Much has been made about the new “no-fault” divorces which can be applied for, following a huge change in the existing law, from 6 April 2022. Many family lawyers have long supported campaigns to make these alterations to reflect what we hear back from our clients, which is that they often don’t want to file a petition detailing each and every ugly aspect of their spouse’s behaviour to secure a divorce, or to cite a subsequent relationship as the adulterous cause.
It is noted, however, that in recent weeks there have been commentators talking about how some people feel the need to have an official finger point of blame at their spouse, and that it is wrong to take this away. The suggestion is that citing behaviour or adultery in a divorce petition can be a cathartic exercise.
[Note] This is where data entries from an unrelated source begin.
With DFT-LDA, we obtain for Cd10Hg2SeSTe10 [P1] (remark: doubtful: it includes the strain energy of another functional's geometry) an energy of mixing from Cd5HgSeTe5 and Cd5HgSTe5 in the Cm structure of -0.132 meV/atom.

1. Al2 As1 Ga2 P3 [P3m1]: r²SCAN mean atomic volume 21.0 A^3/atom
2. As2 Cs1 Ta1 [I-42d]: GGA-PBEsol mean atomic volume 37.2 A^3/atom
3. CsNdS2 [P63/mmc], -1.5% biaxial strain in the (0001) plane: r²SCAN magnetization M 0.75 μ_B/atom
4. Al1 La1 Zn1 [P-6m2]: GGA-PBEsol electronic DOS in a window of about ±0.2 eV centered on the Fermi energy 0.961 states/eV per atom, mean Fermi velocity ⟨v_F⟩ 3.116 10⁵ m/s, direction-averaged ω_p 3.487 eV, basal-plane Drude plasma energy ħω_p 3.329 eV, unscreened plasma frequency along c 3.784 eV, direction-averaged resistivity scaling figure of merit (ρ_0λ) 14.69 10⁻¹⁶ Ω m²
5. Br3 I1 [P-1], at 1 GPa: r²SCAN+D3(BJ) (remark: without LO-TO splitting) top zone-centre optical mode 228 1/cm
6. Ge1 Pt1 Zr1 [F-43m], at 4.5 GPa: DFT-LDA mean atomic volume 18.5 A^3/atom [measured: Ge1 Pt1 Zr1 (Pnma) at ambient pressure: volume = 16.91 Å³/atom (295 K, diffraction)]
7. Hg1 Sn2 Te6 Zn3 [P3m1]: PBEsol0 theoretical electronic band gap 1.05 eV
8. Mg1 Pt5 [Cmmm], +1.5% uniaxial strain along [100]: r²SCAN a-axis lattice constant 3.998 Å, length of lattice vector b 11.85 Å, unit-cell parameter c 3.868 Å, volumetric mass density 18.12 g/cc, average nearest-neighbor distance 2.747 Å, distance from platinum to the closest atom in its first coordination shell 2.720 Å
9. Ag1 Ca1 Ga1 S1 Se2 [P1]: SOGGA11 theoretical minimum vertical band gap 1.809 eV
10. Al1 In2 N7 Sc4 [R3m]: GGA-PBEsol ε(0) 41.3
11. Ac1 H1 Na1 Sb1 [P-6m2]: rVV10 mean atomic volume 24.1 A^3/atom
12. Ni2 Pb1 Sc1 [Fm-3m]: rMS-RPBEl mean atomic volume 15.9 A^3/atom
13. Cu2 Li1 S4 Sb1 [I-42m]: RPA@r²SCAN formation energy -0.61 eV atom⁻¹
14. Al1 Pt2 Sr1 Ti1 [I-4m2]: HSE electronic DOS in a window of about ±0.2 eV centered on the Fermi energy 0.725 states/eV per atom
15. molybdenum mononitride [P63/mmc], +1.5% uniaxial strain along [0001]: GGA-PBEsol electronic DOS in a window of about ±0.2 eV centered on the Fermi energy 0.383 states/eV per atom, strain energy per atom 4.887 meV/atom, uniaxial stress (+ tensile, − compressive) 10.48 GPa
16. Cu2 V1 [Cmcm], on the lattice of VAu2: HSEsol electronic DOS in a window of about ±0.4 eV centered on the Fermi energy 0.282 states/eV per atom, maximum site-projected spin moment 2.738 Bohr magnetons
17. Al1 In3 S6 [R3]: PBEsol+D3 formation energy -0.81 eV atom⁻¹
18. Al2 Mo1 W1 [Pm]: GGA-PBEsol electrical resistivity at 300 K 20.8 micro-ohm cm
19. CaMnBr6 [C2]: rVV10 CBM effective mass 1.10 m_e
20. body-centered cubic molybdenum, +0.5% uniaxial strain along [110]: LDA (VWN) electronic DOS in a window of about ±0.2 eV centered on the Fermi energy 0.636 states/eV per atom, mean Fermi velocity ⟨v_F⟩ 7.859 10⁵ m/s, direction-averaged ω_p 8.646 eV, direction-averaged resistivity scaling figure of merit (ρ_0λ) 6.026 10⁻¹⁶ Ω m² [measured: Mo (Im-3m): product of resistivity and mean free path = 6.2 10⁻¹⁶ Ω m² (film, 295 K, by Fuchs' model, Fuchs-Sondheimer fit of resistivity against thickness); unstrained Mo (Im-3m): plasma energy = 5.78 eV (from infrared Drude fit, optical)]
21. silica [C2], +1.5% uniaxial strain along [100]: GGA-PBEsol lowest Γ-point phonon frequency excluding acoustic modes (imaginary reported as negative) 52.77 1/cm, one-third of the trace of the high-frequency dielectric tensor 2.058, directionally averaged long-wavelength refractive index 1.434 [measured: unstrained SiO2 (amorphous): electronic permittivity = 2.13 (293 K, square of refractive index); unstrained SiO2 (amorphous, fused quartz): refractive index = 1.46 (visible)]
22. KLiTlTaSe4 [I222]: GGA-PBEsol bulk modulus K 23 GPa
23. Zn4VPN6 [Cm]: TASK CBM effective mass 1.18 m_e
24. Cl6 K2 La1 Rb1 [R3], +1.5% uniaxial strain along [0001]: r²SCAN (remark: doubtful: two programs disagree under PBEsol) unit-cell parameter c 20.66 Å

In some ways I have sympathy with this view. But the sympathy ends when I think of the bills these people have faced over the years. That is not catharsis. Look, break-ups are hard at best, gut-wrenching and devastating at worst. Until now the manner in which the law was crafted ensured that those feelings were actually used to start the legal process. The sensible family lawyer was then tasked with cooling those feelings and advising that the court would not take them into account when dealing with the children or the finances. That’s just terribly confusing and, to a person going through what is possibly the worst and most emotionally tumultuous time of their life, really quite disorientating. It is just unhelpful to wind people (already dealing with huge and possibly overwhelming emotions) up before they are to sit down and sensibly consider the far more important issues of children and finances.
Essentially, the old way created an incredibly bad tone, often pushing the respondent into a defensive state of mind and began the whole process on an adversarial basis. The new way? Well, I won’t suggest that there will be no conflict because, of course, there will still be in some cases. However, it will no longer be necessary to pick at the open wounds of a relationship breakdown in order to harvest information to start a legal process. And that cannot be anything but good.